10 tips for successful prioritisation

In the past 18 months, many organisations have had to significantly reduce their spend on change, or deal with lower levels of capacity to deliver their change and transformation ambitions. This has meant they've had to make decisions on which projects to stop or defer, and which to progress.

Based on what we’ve seen in the market, many organisations have struggled to prioritise change programmes and projects in a way that yields a deliverable transformation portfolio. From our data, these are the top 10 factors that make the difference between success and failure.

1. Establish the appropriate decision criteria

Traditional criteria for deciding what moves ahead – such strategic alignment, financial or ‘who shouts the loudest’ – does not adequately account for today’s transformation complexities, can prejudice against many critical enabling projects, or may cause significant adverse disruption within the organisation. Instead, such things as customer need, compliance, project complexity, do-ability, dependencies and overall risk exposure must also be considered.
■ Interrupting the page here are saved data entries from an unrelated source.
O -8.107 -6.317 6.965
O -4.847 -6.451 7.133
N -6.398 -3.762 7.092
N -3.212 -3.8 7.094
N -9.612 -3.748 7.118
O -11.235 -6.425 7.203
O -7.992 -0.867 7.23
O -4.798 -0.877 7.215
Zn -3.164 -1.919 7.644
Ga -8.007 -4.569 7.744
Zn -12.849 -7.402 7.825
Zn -9.606 -7.376 7.759
Ga -11.206 -4.576 7.767
Ga -4.82 -4.601 7.766
Zn -9.607 -1.879 7.758
Zn -6.396 -1.905 7.758
Zn -7.396 -8.163 9.078
N -11.196 -4.553 9.682
N -7.984 -4.56 9.678
N -4.79 -4.575 9.687
O -12.812 -7.423 9.801
O -9.515 -7.441 9.807
O -9.591 -1.892 9.809
O -6.381 -1.903 9.778
O -3.108 -1.826 9.829
Zn -11.198 -6.415 10.347
Ga -9.59 -3.749 10.348
Zn -4.788 -6.418 10.414
Ga -3.184 -3.752 10.361
Ga -6.383 -3.74 10.368
Zn -7.968 -0.894 10.395

One interstitial Ga atom (Ga13N12O24Zn24, charge +2, atomic moments summing to 0.7 μB), loosely relaxed in r2SCAN:
73
Lattice="-9.6126 0 0 -4.8063 -8.3797 0 0 0 10.4171" pbc="T T T"
Zn -7.963 -0.905 0.011
Zn -8.039 -6.266 0.135
Zn -4.852 -0.958 0.091
Zn -1.419 -1.112 0.368
O -11.185 -6.396 1.941
N -9.598 -3.736 1.873
N -6.393 -3.743 1.867
N -3.181 -3.741 1.867
O -4.752 -6.389 2.025
O -7.985 -0.873 1.978
O -4.8 -0.87 2.023
O -8.04 -6.377 2.123
Zn -6.385 -7.362 2.316
O -1.575 -0.898 2.301
Ga -4.79 -4.533 2.541
Zn -12.761 -7.411 2.566
Zn -9.66 -7.416 2.63
Ga -11.194 -4.554 2.551
Ga -7.995 -4.494 2.587
Zn -9.503 -1.927 2.643
Zn -6.406 -1.899 2.591
Zn -3.253 -1.928 2.609
O -12.767 -7.464 4.549
N -11.192 -4.538 4.473
N -8.002 -4.486 4.487
N -4.798 -4.513 4.456
O -9.641 -7.459 4.6
O -9.557 -1.895 4.637
O -6.401 -1.894 4.596
O -3.234 -1.918 4.622
O -6.399 -7.407 5.02
Zn -4.667 -6.365 4.978
Zn -8.121 -6.346 4.973
Zn -1.596 -0.992 4.998
Zn -11.218 -6.394 5.15
Ga -3.188 -3.768 5.168
Ga -9.605 -3.73 5.205
Ga -6.391 -3.728 5.178
Zn -4.822 -0.914 5.226
Zn -7.968 -0.894 5.255
Ga -6.394 -7.326 6.954
O -8.031 -6.388 7.117
O -4.798 -6.427 7.146
N -6.394 -3.77 7.092
N -3.201 -3.822 7.083
N -9.612 -3.745 7.116
O -11.249 -6.407 7.175
O -8.02 -0.87 7.22
O -4.812 -0.878 7.209
O -1.627 -0.818 7.228
Zn -9.693 -7.384 7.73
Zn -3.265 -1.998 7.653
Zn -12.818 -7.42 7.842
Ga -11.2 -4.575 7.784
Ga -4.812 -4.579 7.784
Ga -8.002 -4.543 7.778
Zn -9.612 -1.884 7.793
Zn -6.426 -1.908 7.765
Zn -7.575 -8.28 8.987
N -11.185 -4.557 9.694
N -4.778 -4.554 9.695
N -7.984 -4.538 9.691
O -9.463 -7.492 9.761
O -12.773 -7.435 9.808
O -9.573 -1.898 9.814
O -6.384 -1.901 9.777
O -3.124 -1.818 9.81
O -6.419 -7.518 10.356
Zn -11.164 -6.422 10.351
Zn -4.755 -6.411 10.368
Ga -9.585 -3.742 10.378
Ga -6.38 -3.733 10.376
Ga -3.171 -3.748 10.377

Relaxed structures from a DFT study of Rh(CH2CHCH2)2(CH2CHCH) adsorbed on Si-terminated MnP-type RhSi(011) (axes b < a < c)

They can include metastable forms and reference structures, such as a clean host or a free molecule. Learned potentials proposed many of the starting structures, and made any amorphous part.

A slab (C9H14Rh49Si48), relaxed in rev-vdW-DF2 with the first 48 atoms held:
120
Lattice="13.2151 0 0 -5.5688 11.9845 0 0 0 25" pbc="T T F"
Si 12.645 1.027 6
Si 5.431 1.414 6
Si 7.949 4.023 6
Si 0.735 4.41 6
Si 3.253 7.019 6
Si 9.255 7.406 6
Si -1.443 10.016 6
Si 4.559 10.403 6
Rh 10.353 0.718 6.726
Rh 1.421 2.201 6.726
Rh 5.657 3.714 6.726
Rh 9.94 5.197 6.726
Rh 0.961 6.71 6.726
Rh 5.244 8.194 6.726
Rh -3.735 9.707 6.726
Rh 0.548 11.19 6.726
Rh 3.475 0.243 6.992
Rh 7.711 1.756 6.992
Rh -1.221 3.239 6.992
Rh 3.015 4.752 6.992
Rh 7.298 6.235 6.992
Rh -1.681 7.748 6.992
Rh 2.602 9.231 6.992
Rh 6.838 10.744 6.992
Si 3.701 2.543 7.718
Si 9.702 2.93 7.718
Si -0.995 5.539 7.718
Si 5.006 5.926 7.718
Si 7.524 8.535 7.718
Si 0.31 8.922 7.718
Si 2.828 11.531 7.718
Si -4.386 11.918 7.718
Si 0.161 2.173 8.795
Si 6.162 2.559 8.795
Si 8.68 5.169 8.795
Si 1.466 5.556 8.795
Si 3.984 8.165 8.795
Si -3.23 8.552 8.795
Si -0.712 11.161 8.795
Si 5.289 11.548 8.795
Rh 6.848 0.35 9.521
Rh 11.084 1.863 9.521
Rh 2.152 3.346 9.521
Rh 6.388 4.859 9.521
Rh -2.544 6.343 9.521
Rh 1.692 7.856 9.521
Rh 5.975 9.339 9.521
Rh -3.004 10.852 9.521
Rh 4.235 1.398 9.729
Rh -0.461 4.398 9.702
Rh 3.744 5.919 9.737
Rh 8.052 7.383 9.725
Rh -0.956 8.908 9.723
Rh 3.359 10.396 9.742
Rh 7.564 11.907 9.731
Rh 8.444 2.936 9.771
Si 1.936 1.077 10.461
Si 4.421 3.699 10.472
Si 10.465 4.097 10.453
Si -0.275 6.698 10.49
Si 5.75 7.081 10.467
Si 8.251 9.69 10.47
Si 1.076 10.076 10.479
Si 9.104 0.709 10.569
Si 0.919 3.447 11.642
Si 6.967 3.72 11.63
Si 5.697 0.403 11.71
Si 11.658 0.772 11.662
Si 9.486 6.383 11.698
Si 2.295 6.793 11.681
Si 4.706 9.472 11.675
Si -2.4 9.734 11.652
Rh -1.377 3.172 12.141
Rh 3.319 0.145 12.224
Rh 3.009 4.563 12.247
Rh 7.125 6.134 12.213
Rh 6.837 10.551 12.245
Rh 7.71 1.541 12.343
Rh -1.689 7.526 12.255
Rh 2.41 9.152 12.271
Rh 9.145 4.088 12.445
Rh -0.2 10.103 12.41
Rh 0.7 1.144 12.467
Rh 5.001 2.603 12.49
Rh 0.316 5.607 12.479
Rh 4.532 7.149 12.491
Rh 8.833 8.594 12.482
Rh 4.112 11.608 12.582
Si 2.697 2.314 13.015
Si 5.227 4.924 13.023
Si 6.531 8.317 13.001
Si -4.145 10.919 13.023
Si 0.519 7.921 13.086
Si 10.085 2 13.17
Si -1.956 5.254 13.269
Si 1.786 11.294 13.376
H 7.388 3.538 14.714
H 5.297 11.198 14.711
C 8.485 3.417 14.773
C 9.142 4.652 14.765
H 8.482 5.533 14.768
H 6.127 1.544 14.935
Rh 8.966 1.438 15.008
C 10.584 4.985 15.044
H 0.012 11.048 15.142
C 1.06 11.402 15.165
H 11.68 1.597 15.517
H 11.132 4.133 15.471
C 4.498 11.303 15.456
C 6.703 0.854 15.569
H -2.532 5.859 15.703
H 3.929 10.395 15.664
H 1.623 10.743 15.845
C 10.812 1.566 16.181
C 10.164 0.323 16.435
C 7.261 1.359 16.715
H 10.811 2.316 16.974
H 7.117 2.403 16.994
H 9.642 0.184 17.384
H 7.644 0.695 17.49

A slab (C9H14Rh49Si48), relaxed in rev-vdW-DF2 with the first 48 atoms held:
120
Lattice="13.2151 0 0 -5.5688 11.9845 0 0 0 25" pbc="T T F"
Si 12.645 1.027 6
Si 5.431 1.414 6
Si 7.949 4.023 6
Si 0.735 4.41 6
Si 3.253 7.019 6
Si 9.255 7.406 6
Si -1.443 10.016 6
Si 4.559 10.403 6
Rh 10.353 0.718 6.726
Rh 1.421 2.201 6.726
Rh 5.657 3.714 6.726
Rh 9.94 5.197 6.726
Rh 0.961 6.71 6.726
Rh 5.244 8.194 6.726
Rh -3.735 9.707 6.726
Rh 0.548 11.19 6.726
Rh 3.475 0.243 6.992
Rh 7.711 1.756 6.992
Rh -1.221 3.239 6.992
Rh 3.015 4.752 6.992
Rh 7.298 6.235 6.992
Rh -1.681 7.748 6.992
Rh 2.602 9.231 6.992
Rh 6.838 10.744 6.992
Si 3.701 2.543 7.718
Si 9.702 2.93 7.718
Si -0.995 5.539 7.718
Si 5.006 5.926 7.718
Si 7.524 8.535 7.718
Si 0.31 8.922 7.718
Si 2.828 11.531 7.718
Si -4.386 11.918 7.718
Si 0.161 2.173 8.795
Si 6.162 2.559 8.795
Si 8.68 5.169 8.795
Si 1.466 5.556 8.795
Si 3.984 8.165 8.795
Si -3.23 8.552 8.795
Si -0.712 11.161 8.795
Si 5.289 11.548 8.795
Rh 6.848 0.35 9.521
Rh 11.084 1.863 9.521
Rh 2.152 3.346 9.521
Rh 6.388 4.859 9.521
Rh -2.544 6.343 9.521
Rh 1.692 7.856 9.521
Rh 5.975 9.339 9.521
Rh -3.004 10.852 9.521
Rh 4.23 1.399 9.73
Rh 8.438 2.925 9.732
Rh -0.462 4.392 9.729
Rh 3.751 5.932 9.73
Rh 8.052 7.389 9.711
Rh -0.952 8.914 9.731
Rh 3.357 10.381 9.727
Rh 7.565 11.907 9.722
Si 9.12 0.708 10.471
Si 1.942 1.089 10.478
Si 4.42 3.708 10.518
Si 10.457 4.073 10.463
Si -0.267 6.697 10.465
Si 5.75 7.094 10.496
Si 8.241 9.695 10.48
Si 1.061 10.074 10.473
Si 9.419 6.439 11.647
Si 2.305 6.755 11.64
Si 5.597 0.48 11.675
Si 11.703 0.757 11.656
Si 0.986 3.398 11.719
Si 6.946 3.81 11.7
Si 4.797 9.375 11.713
Si -2.387 9.784 11.674
Rh 3.299 0.162 12.24
Rh 7.706 1.58 12.249
Rh -1.373 3.145 12.234
Rh 3.007 4.55 12.227
Rh 7.119 6.163 12.184
Rh -1.681 7.555 12.236
Rh 2.439 9.14 12.241
Rh 6.846 10.538 12.247
Rh 0.699 1.129 12.442
Rh 4.999 2.635 12.524
Rh 9.222 4.144 12.468
Rh 0.321 5.608 12.476
Rh 4.482 7.1 12.519
Rh 8.85 8.606 12.464
Rh -0.156 10.148 12.492
Rh 4.142 11.598 12.476
Si 9.943 1.931 13.012
Si -1.987 5.316 13.007
Si 0.543 7.923 13.023
Si 1.842 11.329 13.013
Si -4.161 10.919 13.075
Si 2.712 2.309 13.31
Si 5.236 4.974 13.316
Si 6.598 8.278 13.275
H 7.456 3.789 14.641
H 3.082 6.231 14.747
C 4.178 6.274 14.798
C 4.639 7.598 14.856
H 3.865 8.375 14.916
H 2.138 4.61 15.048
C 6.035 8.081 15.095
C 2.409 2.459 15.207
H 1.346 2.191 15.369
H 5.873 1.912 15.469
C 7.107 4.347 15.517
Rh 4.958 4.434 15.539
H 6.667 7.328 15.587
H 3.022 1.716 15.742
C 2.642 3.857 15.668
H 7.661 5.271 15.701
H 6.062 9.024 15.658
C 5.761 2.504 16.382
C 6.592 3.606 16.629
C 3.157 4.28 16.876
H 5.248 2.018 17.213
H 3 5.31 17.206
H 3.44 3.559 17.646
H 6.658 4.016 17.642

A slab (C9H14Rh49Si48), relaxed in rev-vdW-DF2 with the first 48 atoms held:
120
Lattice="13.2151 0 0 -5.5688 11.9845 0 0 0 25" pbc="T T F"
Si 12.645 1.027 6
Si 5.431 1.414 6
Si 7.949 4.023 6
Si 0.735 4.41 6
Si 3.253 7.019 6
Si 9.255 7.406 6
Si -1.443 10.016 6
Si 4.559 10.403 6
Rh 10.353 0.718 6.726
Rh 1.421 2.201 6.726
Rh 5.657 3.714 6.726
Rh 9.94 5.197 6.726
Rh 0.961 6.71 6.726
Rh 5.244 8.194 6.726
Rh -3.735 9.707 6.726
Rh 0.548 11.19 6.726
Rh 3.475 0.243 6.992
Rh 7.711 1.756 6.992
Rh -1.221 3.239 6.992
Rh 3.015 4.752 6.992
Rh 7.298 6.235 6.992
Rh -1.681 7.748 6.992
Rh 2.602 9.231 6.992
Rh 6.838 10.744 6.992
Si 3.701 2.543 7.718
Si 9.702 2.93 7.718
Si -0.995 5.539 7.718
Si 5.006 5.926 7.718
Si 7.524 8.535 7.718
Si 0.31 8.922 7.718
Si 2.828 11.531 7.718
Si -4.386 11.918 7.718
Si 0.161 2.173 8.795
Si 6.162 2.559 8.795
Si 8.68 5.169 8.795
Si 1.466 5.556 8.795
Si 3.984 8.165 8.795
Si -3.23 8.552 8.795
Si -0.712 11.161 8.795
Si 5.289 11.548 8.795
Rh 6.848 0.35 9.521
Rh 11.084 1.863 9.521
Rh 2.152 3.346 9.521
Rh 6.388 4.859 9.521
Rh -2.544 6.343 9.521
Rh 1.692 7.856 9.521
Rh 5.975 9.339 9.521
Rh -3.004 10.852 9.521
Rh 8.43 2.938 9.7
Rh -0.465 4.386 9.716
Rh 3.737 5.929 9.72
Rh 8.056 7.384 9.717
Rh -0.948 8.914 9.731
Rh 3.349 10.374 9.726
Rh 7.567 11.913 9.73
Rh 4.248 1.429 9.785
Si 9.129 0.73 10.447
Si 4.422 3.745 10.448
Si 1.928 1.079 10.484
Si 10.481 4.078 10.456
Si -0.276 6.691 10.495
Si 5.767 7.065 10.459
Si 8.25 9.691 10.466
Si 1.065 10.056 10.511
Si 5.645 0.364 11.682
Si 11.645 0.8 11.71
Si 0.88 3.433 11.673
Si 6.922 3.795 11.679
Si 9.474 6.356 11.701
Si 2.259 6.741 11.687
Si 4.715 9.389 11.665
Si -2.374 9.744 11.674
Rh 7.662 1.547 12.153
Rh -1.429 3.133 12.222
Rh 3.026 4.519 12.203
Rh 7.134 6.133 12.202
Rh -1.694 7.539 12.235
Rh 6.813 10.533 12.218
Rh 3.301 0.129 12.256
Rh 2.408 9.113 12.262
Rh 9.166 4.064 12.367
Rh 4.506 7.099 12.43
Rh 4.105 11.554 12.357
Rh 0.697 1.141 12.496
Rh 5.03 2.519 12.517
Rh 0.264 5.581 12.499
Rh 8.825 8.585 12.462
Rh -0.148 10.136 12.517
Si 2.701 2.32 13.043
Si 6.519 8.271 13.025
Si -4.171 10.892 13.007
Si 0.502 7.891 13.089
Si 9.921 1.879 13.32
Si 5.215 4.941 13.263
Si -2.078 5.241 13.308
Si 1.896 11.329 13.297
C 5.863 2.289 14.411
Rh 7.954 2.942 14.556
H 5.757 1.253 14.733
H 4.678 11.886 14.933
C 9.914 0.951 15.061
C 5.443 4.679 15.137
C 10.41 5.367 15.091
H 9.692 6.205 15.059
C 2.076 11.794 15.169
C 5.923 3.279 15.405
C 8.467 1.063 15.479
C 9.774 4.118 15.634
H 4.437 4.8 15.59
H 6.076 5.469 15.572
H 2.598 10.928 15.625
H 1.082 11.82 15.646
H 10.616 1.431 15.757
H 10.493 3.317 15.818
H -1.986 5.66 15.777
C 8.562 4.063 16.332
H 7.973 4.981 16.422
H 8.339 1.342 16.537
H 5.892 2.945 16.453
H 8.441 3.358 17.159

Relaxed structures from a DFT study of the etch step (*N)2(*NH)Si(OH) + HF(g) → (*N)2SiF(OH)···*NH2 (HF adding across the Si-N back bond (to *NH), with a neighbouring group of the surface as the proton's relay) on β-Si3N4(0001) with 6.0 OH and 6.0 NH per nm²

They can include metastable forms, forms that only their symmetry keeps from distorting, and reference structures, such as a clean host or a free molecule. Many lattices were held, and may come from another functional. Learned potentials proposed many of the starting structures, and made any amorphous part.

A slab (1 F, 37 H, 60 N, 9 O and 45 Si atoms), relaxed in r2SCAN+rVV10 with the first 60 atoms held:
152
Lattice="13.1581 0 0 -6.5791 11.3953 0 0 0 22.5" pbc="T T F"
H 10.907 0.976 6
H 6.859 1.361 6
H 1.971 1.461 6
H 4.328 4.775 6
H 0.28 5.159 6
H 8.55 5.26 6
H -2.251 8.573 6
H 6.859 8.958 6
H 1.971 9.058 6
H 4.546 1.866 6.36
H -0.657 2.727 6.36
H 9.269 3.005 6.359
H -2.033 5.664 6.36
H 5.922 6.525 6.36
H 2.689 6.803 6.359
H 4.546 9.463 6.36
H -0.657 10.323 6.36
H -3.89 10.602 6.359
N 8.772 0 7.197
Si 10.487 0.212 7.197
Si 7.731 1.379 7.197
Si 1.52 2.207 7.197
N -0.203 2.392 7.197
N 4.609 2.426 7.197
N 8.752 2.779 7.197
N 2.193 3.798 7.197
Si 3.908 4.011 7.197
Si 1.152 5.177 7.197
Si 8.099 6.006 7.197
N -1.97 6.225 7.197
N 6.376 6.191 7.197
N 2.173 6.577 7.197
N -4.386 7.597 7.197
Si -2.672 7.809 7.197
Si 7.731 8.975 7.197
Si 1.52 9.804 7.197
N -0.203 9.989 7.197
N 4.609 10.023 7.197
N -4.406 10.375 7.197
N 4.386 0 8.649
N 10.985 1.02 8.649
N 1.97 1.372 8.649
N 6.783 1.406 8.649
Si 5.059 1.591 8.649
Si -1.152 2.42 8.649
Si 9.251 3.586 8.649
N -2.193 3.799 8.649
N 4.406 4.818 8.649
N 0.203 5.205 8.649
N 8.549 5.171 8.649
Si -1.52 5.389 8.649
Si 5.427 6.218 8.649
Si 2.672 7.384 8.649
N 4.386 7.597 8.649
N -2.173 8.617 8.649
N 1.97 8.969 8.649
N 6.782 9.003 8.649
Si 5.059 9.188 8.649
Si -1.152 10.017 8.649

Relaxed structures: HfB2 on BeTe(110)

The contact is strained to fit the semiconductor's face, in one or more orientations, and the learned potential PET-MAD chose the terminations. DFT then relaxed each cell, with the semiconductor's middle held.

A periodic cell with two interfaces (B61Be42Hf36Te47), relaxed in r2SCAN:
186
Lattice="4.0024 5.6602 0 -8.0047 5.6602 0 4.6434 -1.625 47.041" pbc="T T T"
Be -2.001 2.83 0
Be 2.001 2.83 0
Te -4.002 4.245 0
Te 0 4.245 0
Be -2.001 8.49 0
Te -4.002 9.905 0
Be -4.002 5.66 2.001
Be 0 5.66 2.001
Be 4.002 5.66 2.001
Te -6.003 7.075 2.001
Te -2.001 7.075 2.001
Te 2.001 7.075 2.001
Be -2.001 2.83 4.002
Be 2.001 2.83 4.002
Te -4.002 4.245 4.002
Te 0 4.245 4.002
Be -2.001 8.49 4.002
Te -4.002 9.905 4.002
Be -4.002 5.66 6.004
Be 0 5.66 6.004
Be 4.002 5.66 6.004
Te -6.003 7.075 6.004
Te -2.001 7.075 6.004
Te 2.001 7.075 6.004
Be -2.018 2.837 7.968
Be 1.994 2.831 8.015
Te -0.016 4.242 7.988
Te -3.998 4.268 8.002
Be -1.99 8.496 8.032
Te -3.999 9.905 8.015
Te 1.972 7.008 9.932
Te 2.009 1.415 10.02
Be -0.054 5.646 9.991
Be -3.974 5.691 10.007
Be 4.014 5.669 10.014
Te -1.989 7.129 10.084
Be -2.059 3.147 11.431
Be 1.955 2.858 11.988
Te -0.052 4.225 11.964
Te 3.988 4.299 12.043
Te -3.939 4.396 12.046
Be -1.921 8.692 12.023
Te 1.944 1.57 14.187
Be 4.064 5.562 14.212
Te 1.689 6.232 14.384
Te -1.955 8.465 14.606
Te -1.649 4.317 15.169
B 3.132 5.176 15.876
Hf 3.379 2.841 16.643
Hf 1.362 0.004 16.68
Hf -1.262 1.868 16.729
Hf -4.06 3.745 16.747
Hf 0.778 4.734 16.72
Hf -1.96 6.682 16.796
B 1.033 2.387 17.61
B 3.05 5.216 17.62
B -4.284 6.132 17.598
B 0.349 7.113 17.625
B -1.645 4.272 17.673
B -2.329 9.008 17.703
B 2.375 1.435 18.495
B -0.295 3.33 18.522
B 4.359 4.27 18.526
B -2.983 5.205 18.511
B 1.698 6.171 18.524
B -0.981 8.053 18.559
Hf 0.043 0.98 19.42
Hf -2.645 2.851 19.42
Hf 2.032 3.792 19.409
Hf -5.312 4.753 19.421
Hf -0.629 5.692 19.42
Hf -3.316 7.573 19.418
B 2.366 1.444 20.334
B -0.308 3.333 20.334
B 4.348 4.286 20.342
B -2.97 5.212 20.336
B 1.704 6.158 20.339
B -0.97 8.049 20.362
B 1.031 2.388 21.24
B -1.641 4.276 21.248
B 3.03 5.218 21.248
B -4.307 6.16 21.243
B -2.312 8.995 21.25
B 0.363 7.106 21.253
Hf 1.363 0.034 22.139
Hf -1.309 1.92 22.139
Hf 3.361 2.859 22.138
Hf -3.974 3.803 22.141
Hf 0.694 4.75 22.138
Hf -1.972 6.636 22.14
B 1.028 2.39 23.045
B -1.639 4.277 23.048
B -4.31 6.164 23.048
B 3.029 5.221 23.05
B 0.363 7.104 23.053
B -2.309 8.995 23.051
B 2.36 1.449 23.952
B -0.307 3.333 23.956
B 4.362 4.277 23.957
B -2.972 5.218 23.955
B 1.695 6.162 23.961
B -0.972 8.049 23.958
Hf 0.026 0.973 24.868
Hf -2.639 2.864 24.869
Hf 2.028 3.807 24.868
Hf -5.309 4.749 24.865
Hf -0.64 5.691 24.872
Hf -3.306 7.579 24.864
B 2.358 1.45 25.754
B -0.306 3.333 25.761
B 4.363 4.275 25.76
B -2.973 5.22 25.751
B 1.698 6.159 25.767
B -0.972 8.05 25.761
B -4.304 6.165 26.64
B 1.014 2.399 26.665
B -1.636 4.27 26.671
B 3.029 5.22 26.669
B 0.364 7.106 26.675
B -2.302 8.991 26.669
Hf 1.355 0.035 27.577
Hf -1.304 1.909 27.607
Hf 3.357 2.868 27.586
Hf -3.968 3.812 27.588
Hf 0.704 4.745 27.598
Hf -1.979 6.631 27.582
B 3.691 0.511 28.44
B 1.027 2.385 28.493
B 5.694 3.329 28.501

2. Focus intensely on do-ability

Too much emphasis is placed on strategic planning and not enough on do-ability, which includes the capability and capacity within the organisation, technology providers or other third-parties. In many cases the do-ability factors will be the predominant tie-breaker in the whole prioritisation process, as there is really no point in agreeing a prioritised list that is known not to be do-able.

3. Don’t underestimate the strain

There are increasingly capacity issues within organisations, which need to ‘keep the show on the road’ whilst meeting multiple projects demands and integrating new, complex technology into day-to-day operations. This is rapidly becoming the area constraining the amount of possible change, and the strain on the organisation must be carefully considered. In one organisation a senior manager not only had to keep the lights on in a key business area, address a number of operational hot spots, but also be the key player in five critical projects. Not only did all of the pieces struggle to get an appropriate level of attention to succeed, the person involved became seriously unwell.

4. Be relevant, not precise

Many organisations spend an inordinate amount of time striving for accuracy, which not only wastes time and effort but can increase delivery risk through procrastination. Prioritisation needs to instead focus on the relative benefits of each initiative, with leaders comfortable making decisions on ‘good enough’ information. At the end of the day prioritisation is about leadership and teamwork, not about process and data.

5. Go for a ‘buckets’ approach…and then get going

To get the process started swiftly, first assign potential initiatives into one of three buckets: ‘no brainers’, ‘no go’, and ‘best endeavours’. You can then reconfirm the ‘no brainers’ and start mobilising them, whilst agreeing the ‘no go’ projects and communicate them as such. ‘Best endeavours’ should then be evaluated to see if they can be moved to one of the other buckets and, if not, agree the conditions that will dictate when they should be mobilised.

6. Invest time in structuring the portfolio

Organisations often do not spend sufficient time considering how best to group and structure projects and programmes, often because of pressure to ‘get on with it’ after a protracted decision-making process. But carefully structuring the change portfolio – for example, grouping projects to deliver common outcomes or reducing the amount of project interdependencies – can actually reduce resource demands by up to 30%, providing capacity to do even more!

7. Agree what good enough design looks like at the outset

Too many projects focus on getting the requirements and delivering the solution at the expense of truly understanding the targeted outcomes, shelf life and the level of acceptable residual operational risk. This invariably leads to an over-designed solution and wasted money, as well as debate around whether it’s ‘good enough’.

8. Reduce the level of technology customisation

The speed of technology innovation and changing operating models means that the ‘shelf life’ of technology solutions is reducing. Organisations should reduce the amount of technology customisation and instead change the operating processes to make ‘plug and play’ solutions work. This not only will make technology cheaper, delivery simpler, and change easier to effect in the future, but also make prioritisation an easier decision-making process.

9. Regularly monitor for progress and relevance

With relentless pressure for efficiency, ensuring that the prioritised portfolio remains relevant is critical as is clarity around how it is delivering against the original decision criteria. A half-yearly formal review is the absolute minimum to be effective. We would recommend quarterly.

10. Ensure consequences for not playing by the rules

The prioritised list needs to be communicated to all so no one can say ‘I didn’t know’. At the same time it needs to be clear that there will be consequences for not playing by the rules, trying to circumvent the priorities, or trying to find ways to sneak pet projects or technologies into the mix.